As my mother paid respect to her aunts and uncles, I wandered around the grounds. One relative installed a bench to sit on when she visits the cemetery. My mom’s high school friend evidently visits his parents’ graves often, as the St. Augustine over their plot is a lush, well-watered patch of green surrounded by an ocean of dull-colored native grass struggling to push through the sand.
The numerous flags on veterans’ graves made me recall with pride the three-volley salute a local Honor Guard performed at my grandfather’s funeral in the sweltering midday heat last July. I also noticed a few C.S.A. markers and fragments of sun-faded Confederate battle flags. For a long time, a local Sons of Confederate Veterans group steadfastly maintained gravesites and placed Southern Cross markers, which are available from the Department of Veterans Affairs. Maybe they still do. I thought of the recent debates over the display of Confederate symbols, in which my view was basically that celebrating the Confederacy is not good, but erasing it is impossible and unnecessary.
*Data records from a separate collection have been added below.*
A fitted model's guesses for real and hypothetical materials:

ML-r2SCAN+rVV10 gives a-Se0.67As0.2Ge0.13 (remark: a learned potential made the glass) a material density of 4.25 g/cm3. ML-r2SCAN+rVV10 predicts that Ga2O3(01-12) [R-3c] deposited on AlSb(110) [F-43m] (remark: this method failed a lab check) has a W_sep of 1.20 J/m^2. ML-HSE06 gives the orthorhombic Ba3ZnGeN4(001) surface (space group Pnna, orthorhombic) (from the bulk band edges) an ionization energy of 2.18 eV. ML-r²SCAN gives cubic Rb6CaF8 (space group Fm-3m, cubic) a high-frequency dielectric constant of 1.92. ML-r2SCAN on a learned potential's paths gives migration of the lutetium vacancy in triclinic Lu2Ti2Be17Au (space group P-1, triclinic) (path: the easiest) a migration energy barrier of 2.47 eV. ML-r²SCAN predicts that monoclinic HgGa2O4 (space group C2/m, monoclinic) has an enthalpy of formation of -1.57 eV atom⁻¹. ML-r2SCAN with hybrid band edges gives an a-Ti0.7Hf0.3O1.71N0.19 gate dielectric on Si3Ge (remark: a learned potential made the glass; this method failed a lab check) an electron tunneling barrier of 0.38 eV. ML-G0W0 with spin-orbit coupling gives tetragonal Li3Zn2Hg2Al3S10 (space group I-42d, tetragonal) an estimated band-gap energy of 3.63 eV.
cubic Rh2 Se4 Zn1 [Fd-3m]
functional: ML-r2SCAN meta-GGA
frequency of the highest polar LO mode: 263 cm⁻¹

orthorhombic Cs1 Te3 Tm1 Zn1 [Cmcm]
functional: ML-r²SCAN and r²SCAN+rVV10
frequency of the highest polar LO mode: 196 cm⁻¹

monoclinic Ca1 Mg1 P4 Si1 Sn1 [P2]
functional: ML-r²SCAN and r²SCAN+rVV10
frequency of the highest polar LO mode: 509 cm⁻¹

hexagonal In1 Mg1 S7 Y3 [P63]
functional: ML-r2SCAN meta-GGA
frequency of the highest polar LO mode: 392 cm⁻¹

orthorhombic La1 Se3 Y1 [Pnma]
functional: ML-r²SCAN+rVV10 and r²SCAN
frequency of the highest polar LO mode: 241 cm⁻¹

monoclinic Ho3 S3 Sc1 Se3 [Cm]
functional: ML-r2SCAN meta-GGA
frequency of the highest polar LO mode: 337 cm⁻¹

cubic Nd2 O7 Pb2 [Fd-3m]
functional: ML-r2SCAN meta-GGA
frequency of the highest polar LO mode: 589 cm⁻¹

hexagonal Mg1 N2 W1 [P63/mmc]
functional: ML-r2SCAN meta-GGA
frequency of the highest polar LO mode: 751 cm⁻¹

## Ir (space group Fm-3m), Si in dilute solid solution
ML-r2SCAN results
impurity solution energy relative to its pure element: -0.43 eV

## Cu (space group P63/mmc), dilute Ag solute
ML-r2SCAN results
impurity solution energy relative to its pure element: 0.55 eV

## Sn (space group Fd-3m), Ga in dilute solid solution
ML-r2SCAN results
impurity solution energy relative to its pure element: 0.20 eV

## face-centered cubic W, Ga in dilute solid solution
ML-r2SCAN results
impurity solution energy relative to its pure element: 0.78 eV

## Nb (space group Im-3m), Sr in dilute solid solution
ML-r2SCAN results
impurity solution energy relative to its pure element: 3.37 eV

## Ta (space group Im-3m), Ca in dilute solid solution
ML-r2SCAN results
impurity solution energy relative to its pure element: 3.01 eV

Values estimated by a neural network for real and hypothetical materials (not first-principles results)

We ran ML-r2SCAN+U and HSE06 on K2TmOF5 (#164) and found that its highest polar longitudinal frequency is 924 cm-1.

When Ag2Pd2Be (Cmc21) is calculated with ML-DFT (r2SCAN), the interband ε2 (3 eV) is 9.

We ran ML-DFT (r2SCAN) on Na4RuSn3 (Pmm2) and found that its interband ε2 (3 eV) is 10.

When PdOF2 (Pca21) is calculated with ML-r2SCAN+rVV10 and r2SCAN, the electron Frohlich coupling is 0.7.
monoclinic ordered ZnTe0.5Se0.5 (space group Cm), Br substituting for Se (BrSe); ML-r2SCAN+rVV10 with HSE06 band edges (remark: further charges may be stable); (0/-) charge transition level below the CBM: 0.0 eV
hexagonal Ba2HfGa7Ni (space group P6/mmm); ML-r²SCAN; imaginary part of the dielectric constant at a wavelength of 633 nm: 25
tetragonal K2CaEuBi2 (space group P-4m2); ML-r2SCAN+rVV10; vibrational energy at 0 K: 17 meV atom⁻¹
trigonal Ta3SeI3F4 (space group P3m1); ML-r2SCAN+rVV10; conduction-band density-of-states effective mass: 5 m₀
monoclinic Rb3Ba2PaTe6 (space group C2/m); ML-r2SCAN+rVV10 shifted to the HSE06 gap; 589 nm birefringence: 0.13
cubic K2LiGaF6 (space group Fm-3m); ML-r²SCAN; arithmetic mean of the phonon frequencies: 253 cm⁻¹
trigonal Sr2Zn2O2SeS (space group P3m1), Sn substituting for Sr (SnSr); ML-r2SCAN with HSE06 band edges (remark: further charges may be stable); (+/0) charge transition level below the CBM: 2.0 eV
tetragonal FrMgP (space group P4/nmm); ML-r2SCAN+rVV10; hole eff. mass (c direction): 6 m₀
monoclinic ordered Ba0.5Sr0.5SnTe1.5Se0.5 (space group P2/m); ML-r2SCAN+rVV10; conduction-band density-of-states effective mass: 0.6 m₀
CsVWO6 (space group P-1); ML-r²SCAN; hole eff. mass (c direction): 6 m₀
orthorhombic SrGd2O4(100) deposited on orthorhombic perovskite BaTiO3(100); ML-r2SCAN+rVV10; interface dipole Δ: -2.3 eV
layered perovskite Ca3Ti2O7(100) deposited on chalcopyrite AgAlTe2(110); ML-r2SCAN+rVV10; shortest film–substrate distance: 1.7 angstrom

I was surprised to see the University of Florida’s gator mascot inscribed on so many gravestones. I can’t imagine that mere football fandom would merit these little monuments, but it would also surprise me if all those deceased are UF graduates. Still, most of the graves dated from a time when the University of Florida in Gainesville was the only public university. I believe Florida State in Tallahassee was a women’s college through World War II. Perhaps many of the sons of these pioneer families studied at UF.
In terms of diversity, I suspect there isn’t much. There are no Jews buried in Pleasant Hill Cemetery, and I would be surprised if there are any Roman Catholics. There is not a crucifix or saint to be found. Other than crosses, the religious symbols were mostly praying hands, Bibles, scriptural citations, and quotes or allusions to gospel hymns.
Pleasant Hill Cemetery was surrounded by miles of prairie as recently as 15 years ago. Today, it is boxed in by housing developments and shopping centers. I wonder if the balance of the plots will be used by the old families’ sons and daughters, or whether newcomers, mostly Hispanic, will one day lay to rest there. Up the county road and down the main highway, I noticed a new site, the Muslim Cemetery of Central Florida, something the people buried in Pleasant Hill never could have imagined.
The Old South has passed away, mostly for the better I suppose. Soon, cemeteries like this may be the only places you can see that it ever existed at all. But I enjoyed spending a few moments on a mild winter afternoon thinking about the departed. I have traced my family’s Union and Patriot ancestry with great pride, but it felt good to acknowledge that these are my people, too. Many had prejudicial attitudes. Some were unenlightened. But I figure that overall, most were no better or worse than I am.
I considered picking up the Rebel flag fragments and throwing them away, thinking I might be doing a favor to residents and visitors alike. But they were torn. And faded. On the ground. In a cemetery. Really, they didn’t seem out of place. Instead, I let the gravestones bear silent witness to the deceased, however imperfect, however virtuous. The South has plenty it should leave behind. But it reminds us to value family, community, religion, and place.
It’s hard to know how to be a good son of the South. But for one day, at least, I think I did alright.